28 November 2020

On the Aught


In Somerset Maughm’s The Razor’s Edge, protagonist Larry Darrell says, “A God that can be understood is no God”.

So, if there is Something that was before all Time, is now, and will be even after the end of Time, with Time here being defined as the lifespan of the current universe, it is beyond personhood, beyond being, beyond effability.  In other words, Something Eternal.  The word Aught, “A-U-G-H-T”, derives from two Old English words that in turn ultimately derive from two Proto-Indo-European words literally meaning “eternal thing”.  Since that’s about as nonspecific as possible, for purposes of the following set of conjectures, let’s call this Something Eternal “The Aught”.

The Aught has no name.  It has no need of a name.  Since it is the one and only Something, the one and only Eternal Thing, there is no other Something from which it needs distinguish itself.

The Aught produces yet claims no possession; it redeems yet requires no gratitude; it sustains yet exercises no authority.  It has no need of obedience, worship, prayer, praise, adoration, supplication, benediction, love, respect, or even acknowledgement.  It just is.

The Aught is both perpetual and ever-changing, flowing through and animating all that is throughout spacetime and beyond, transcendent yet immanent, metacosmic yet omnipresent, eternal yet omnitemporal.

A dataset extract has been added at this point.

Calculated properties

4H-NbSe$_{2}$ (space group P$\bar{6}$m2, No. 187)
functional: LDA
mean density of states in a window of roughly ±0.4 eV centred on E$_{F}$: 0.740 states/eV per atom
CCSD(T)//ωB97X-D3(BJ) gives the gas-phase dissociative ionization e⁻ + TeOCl2 → TeOCl⁺ + Cl + 2 e⁻ (remark: not checked against measurements) a thermochemical threshold at 0 K of 11.65 eV.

The Aught is the Source of all that is, the Course shaping its formation, and the Force energizing its manifestation.  From our perspective, these are different things, but in reality they are One.

The Aught favors none; there is no Anointed One, no Chosen People, no Exceptional Nation, no Elect Species; not on Terra, not in the Milky Way, not in the entire Universe.

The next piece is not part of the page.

optB88-vdW//rev-vdW-DF2 gives CH3CHCH on the (321) surface of molybdenum (remark: the same calculation in rev-vdW-DF2 missed its lab check; some starts fell apart, so it may be short-lived) a formation energy referenced to gas-phase CH4 and H2 of 1.52 eV.
r²SCAN gives O interstitial in amorphous InGaZnO4 (at a site where it rests at charge 0 as a peroxide ion, with O bonded to Ga at 1.86 Å, Ga at 2.25 Å, and O bonded to Zn at 1.92 Å, Fermi level at the conduction band minimum, against ½O2) (remark: a learned potential made the glass; not checked against measurements, and a related check on crystals missed; one site in one model; includes a lasting rearrangement of the glass) an E_form, charge state 0 of 0.84 eV and an E_form, charge state -2 of -1.32 eV.
rev-vdW-DF2 gives CCHCHCCCH2CH2CO on the (0001) surface of ruthenium (remark: this method missed its lab check) an E_f [CH4(g)/H2O(g)/H2(g) reference] of 6.88 eV.
r²SCAN+rVV10//rev-vdW-DF2 predicts that Cp adsorbed on Al/Ni-terminated NiAl(110) precovered with 2.4 Ni(Cp) per nm² (A = 1.64 nm²) (remark: the same calculation in rev-vdW-DF2 missed its lab check on clean surfaces) has a formation energy referenced to gas-phase CH4 and H2 of 6.41 eV.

The Aught does not need us nor want anything from us; individual beings are too infinitesimal and ephemeral within the Universe for it to take much note.

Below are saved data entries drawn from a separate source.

Computed values

Task: estimate the DFT-r2SCAN result for Sr16Al24AsO48Se3 (F-43m).
Answer: formation energy -3.20 eV per atom

Q: What does DFT-HSE06 give for Ag2HgSnTe2S2 (C2)?
A: The theoretical least direct gap is 0.83 eV.

Task: estimate the DFT-r2SCAN result for Mg2HfIn3 (P4/mmm).
Answer: shear modulus 22 GPa and Young's modulus 60 GPa

Q: What does DFT-r2SCAN give for Zr5Co4Ni (C2/m) (elements: metals)?
A: The energy of the cheapest swap of two unlike atoms is 0.13 eV.

Task: estimate the r2SCANh result for LuAg40Sb7S32 (Cm).
Answer: theoretical band gap 1.48 eV

Measurements on SrCdGeS4 (Ama2) find a density of 3.908 g/cm³ (orthorhombic, calculated from lattice parameters).
Task: estimate the DFT-r2SCAN result for SrCdGeS4 (Ama2).
Answer: density 3.83 g/cm³, energy above competing phases -31 meV/atom and cohesive energy 3.80 eV/atom

Task: estimate the DFT-r2SCAN result for MoRh3 (Pm-3m).
Answer: magnetic moment 0.00 μB per atom

Task: estimate the DFT-r2SCAN result for the (112) facet of Sc4Hf3O12 (P-1).
Answer: surface energy 1.02 J/m²

Q: What does DFT-r2SCAN give for the (100) facet of CaThMn4Ge4 (Cmmm)?
A: The work function is 2.88 eV.

Q: What does DFT-r2SCAN give for the (021) facet of HoAu3 (Pmmn)?
A: The work function is 4.14 eV.

Q: What does r2SCAN+U give for PbTi2O6 (C2/m)?
A: The magnetic moment is 0.00 μB per atom.

Task: estimate the DFT-r2SCAN result for Y2PdAs2 (P6_3mc).
Answer: density 6.55 g/cm³, energy above competing phases 23 meV/atom, cohesive energy 5.10 eV/atom and states at Fermi level 0.14 per eV per atom

Task: estimate the DFT-r2SCAN result for Ti3WRh2 (P-3m1).
Answer: density 9.88 g/cm³, energy above competing phases 17 meV/atom, cohesive energy 6.08 eV/atom and states at Fermi level 0.25 per eV per atom

Q: What does DFT-HSE06 give for KCa8Mn15Sb16 (Cm)?
A: The theoretical band gap is 0.00 eV.

Q: What does DFT-r2SCAN give for F_i in Sc3TiN4 (Cmmm)?
A: The binding energy of one added F atom is 0.43 eV, the volume that one added F atom takes up is 12.6 Å³ and the change of the cell's net moment with one F atom added is 0.00 μB.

The Aught is neither male nor female.  It does not take sides, nor have sides.  From it emanate both light and dark, good and evil, order and chaos, yin and yang, life and death, integrity and entropy, creation and destruction, everything and nothing.  Each of those antitheses is defined by its opposite.  Without their counterpoints, none of them can exist, and the fact that those opposites exist in competition with each other is what give us choice, the choice which is the definition of freedom.